I gave up and saw the solution on Aops but it was not a elementary one. Here is the link if any one wants to see it "https://artofproblemsolving.com/community/c6h34892p216919" ( There is another interesting thing about this link, that the last six digits form a prime number!! $216919$ ).In this link the solution poster says that the solution he had written isn't the solution the creators assumed the students to write. So what might be the solution that creators might have expected the students to write?
Best Answer
If you know generating functions, then here is a solution:
Let $s_n$ denote the sum $\sum_{k \geq 0} \frac{(-1)^k}{n - k}\binom{n - k}k$ and let $S(X)$ be the formal power series $S(X) = \sum_{n \geq 1} s_n X^n$.
We compute:
\begin{eqnarray} S(X) &=& \sum_{n \geq 1} \frac 1 n X^n + \sum_{n \geq 1}\sum_{k \geq 1} \frac{(-1)^k}{n - k}\binom{n - k}k X^n\\ &=& -\log(1 - X) + \sum_{k \geq 1}\sum_{n \geq 2k}\frac{(-1)^k}k \binom{n - k - 1}{k - 1}X^n\\ &=& -\log(1 - X) + \sum_{k \geq 1}\frac{(-1)^k}k X^{2k}\sum_{n \geq 0}\binom{n + k - 1}{k - 1}X^n\\ &=& -\log(1 - X) - \sum_{k \geq 1}\frac{ (-1)^{k - 1}} k \left(\frac{X^2}{1 - X}\right)^k\\ &=& -\log(1 - X) - \log\left(1 + \frac{X^2}{1 - X}\right)\\ &=& -\log(1 - X + X^2)\\ &=& -\log(1 - \omega X) - \log(1 - \overline\omega X)\\ &=& \sum_{n \geq 1}\frac{\omega^n + \overline\omega^n}n X^n, \end{eqnarray} where $\omega = \frac{1 + \sqrt{-3}}2$ is a primitive sixth root of unity.

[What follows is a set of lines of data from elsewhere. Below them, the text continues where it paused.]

Computed values

rVV10 run on C₅H₁₀F₆N₂O₄S₂ (space group #14) finished: enthalpy of formation = -0.77 eV per atom
hybrid DFT (HSE06) run on Cs₃NbSe₂Te₂ (space group #42) finished: enthalpy of formation = -1.12 eV per atom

{"formula": "cubic PtHfSi", "sg": "F-43m", "case": "(1 1 0) slab, 8.6 Å thick", "xc": "PW91", "electron affinity [eV]": 3.65}
{"formula": "rhombohedral CrAuO2", "sg": "R-3m", "case": "(11-20) slab, 7.6 Å thick", "xc": "DFT (PBE)", "electron affinity [eV]": 4.30}
{"formula": "trigonal GaInNAs", "sg": "P3m1", "case": "(11-20) slab, 5.6 Å thick", "xc": "DFT (PBE)", "electron affinity [eV]": 4.56}
{"formula": "rhombohedral CdPbSeTe", "sg": "R3m", "case": "(11-20) slab, 8.5 Å thick", "xc": "DFT (PBEsol)", "electron affinity [eV]": 3.97}
{"formula": "Sn4Se5S3", "sg": "Cm", "case": "sheet, 2 layers", "xc": "PBE+D3(BJ)", "remark": "doubtful", "electron affinity [eV]": 5.26}
{"formula": "rhombohedral Al2SeS", "sg": "R3m", "case": "free-standing 2D crystal, layer number N = 1", "xc": "r2SCAN+D4", "electron affinity [eV]": 3.92}
{"formula": "mercury telluride (HgTe)", "case": "(110)-oriented film, roughly 7 Å in thickness, outermost Te sites occupied by S", "xc": "PBEsol+D3(BJ)", "electron affinity [eV]": 5.27}
{"formula": "HfZrO4", "sg": "Pmmn", "case": "(100) surface, 3.5 Å film", "xc": "DFT-LDA", "electron affinity [eV]": 2.77}
{"formula": "orthorhombic HgGeSe2", "sg": "Pmn2_1", "case": "(1 0 0) slab, 7.8 Å thick", "xc": "DFT (PBEsol)", "electron affinity [eV]": 5.01}
{"formula": "ZrSSe", "sg": "P-3m1", "case": "sheet, 1 layer", "xc": "DFT-LDA", "remark": "doubtful", "electron affinity [eV]": 5.37}
{"formula": "trigonal cesium hexafluorozirconate (Cs2ZrF6)", "sg": "P-3m1", "case": "(10-10) slab, 10.7 Å thick", "xc": "HSE06@PBE", "electron affinity [eV]": 0.53}
{"formula": "rhombohedral magnesium peroxide (MgO2)", "sg": "R-3m", "case": "(11-20) slab, 6.3 Å thick", "xc": "DFT (PBEsol)", "electron affinity [eV]": 2.38}
{"formula": "MgCd2Cl6", "sg": "P-31m", "case": "sheet, 1 layer", "xc": "HSE06@PBE", "electron affinity [eV]": 3.37}
{"formula": "SnZrHfS6", "case": "free-standing 2D crystal", "xc": "DFT (PBEsol)", "electron affinity [eV]": 5.49}
{"formula": "orthorhombic Ta2Se5", "sg": "Pmmn", "case": "free-standing 2D crystal, layer number N = 1", "xc": "PBE+D3(BJ)", "electron affinity [eV]": 5.32}
{"formula": "monoclinic Ge3SSeTe", "sg": "Cm", "case": "(0 1 0) slab, 6.0 Å thick", "xc": "DFT (PBE)", "electron affinity [eV]": 4.24}
{"formula": "magnesium oxide (MgO)", "case": "(0 0 1) slab, 10.4 Å thick", "xc": "DFT (r2SCAN)", "electron affinity [eV]": 1.15, "experimental value": "MgO (Fm-3m): electron affinity 1 eV"}
{"formula": "Bi5Sb3S6Se6", "case": "free-standing 2D crystal", "xc": "hybrid DFT (HSE06)", "remark": "doubtful", "electron affinity [eV]": 4.51}
{"formula": "rhombohedral Al2PAs", "sg": "R3m", "case": "(11-20) slab, 13.8 Å thick", "xc": "PW91", "electron affinity [eV]": 4.47}
{"formula": "4H-silicon carbide", "case": "(10-10) slab, 8.1 Å film with H-terminated surfaces", "xc": "WC", "electron affinity [eV]": 2.32}
{"formula": "TlBiTe2", "sg": "R-3m", "case": "(11-20) surface, 9.0 Å film", "xc": "MS2", "electron affinity [eV]": 3.89}
{"formula": "zinc telluride (ZnTe)", "case": "(1 1 0) slab, 15.3 Å thick", "xc": "DFT (PBE)", "electron affinity [eV]": 3.67, "experimental value": "ZnTe (zincblende, F-43m): electron affinity 3.53 eV"}
{"formula": "1T-hafnium diselenide", "case": "free-standing 2D crystal, N = 3 layers", "xc": "HSE06@PBE", "electron affinity [eV]": 4.73}
{"formula": "tetragonal BiCaS2F", "sg": "P4/nmm", "case": "free-standing 2D crystal, layer number N = 1", "xc": "r2SCAN+D3(BJ)", "electron affinity [eV]": 4.04}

Thus we have $s_n = \frac 1 n \cdot 2 \operatorname{Re}(\omega^n)$.
Now $\omega^n$ only depends on $n \mod 6$. Therefore: $$s_n = \begin{cases} \frac 2 n, & n \equiv 0\mod 6;\\ \frac 1 n, & n \equiv 1, 5\mod 6;\\ \frac {-1} n, & n \equiv 2, 4 \mod 6;\\ \frac{-2} n, & n \equiv 3 \mod 6. \end{cases}$$
And the answer to the original question follows from the fact that $1991 \equiv 5 \mod 6$.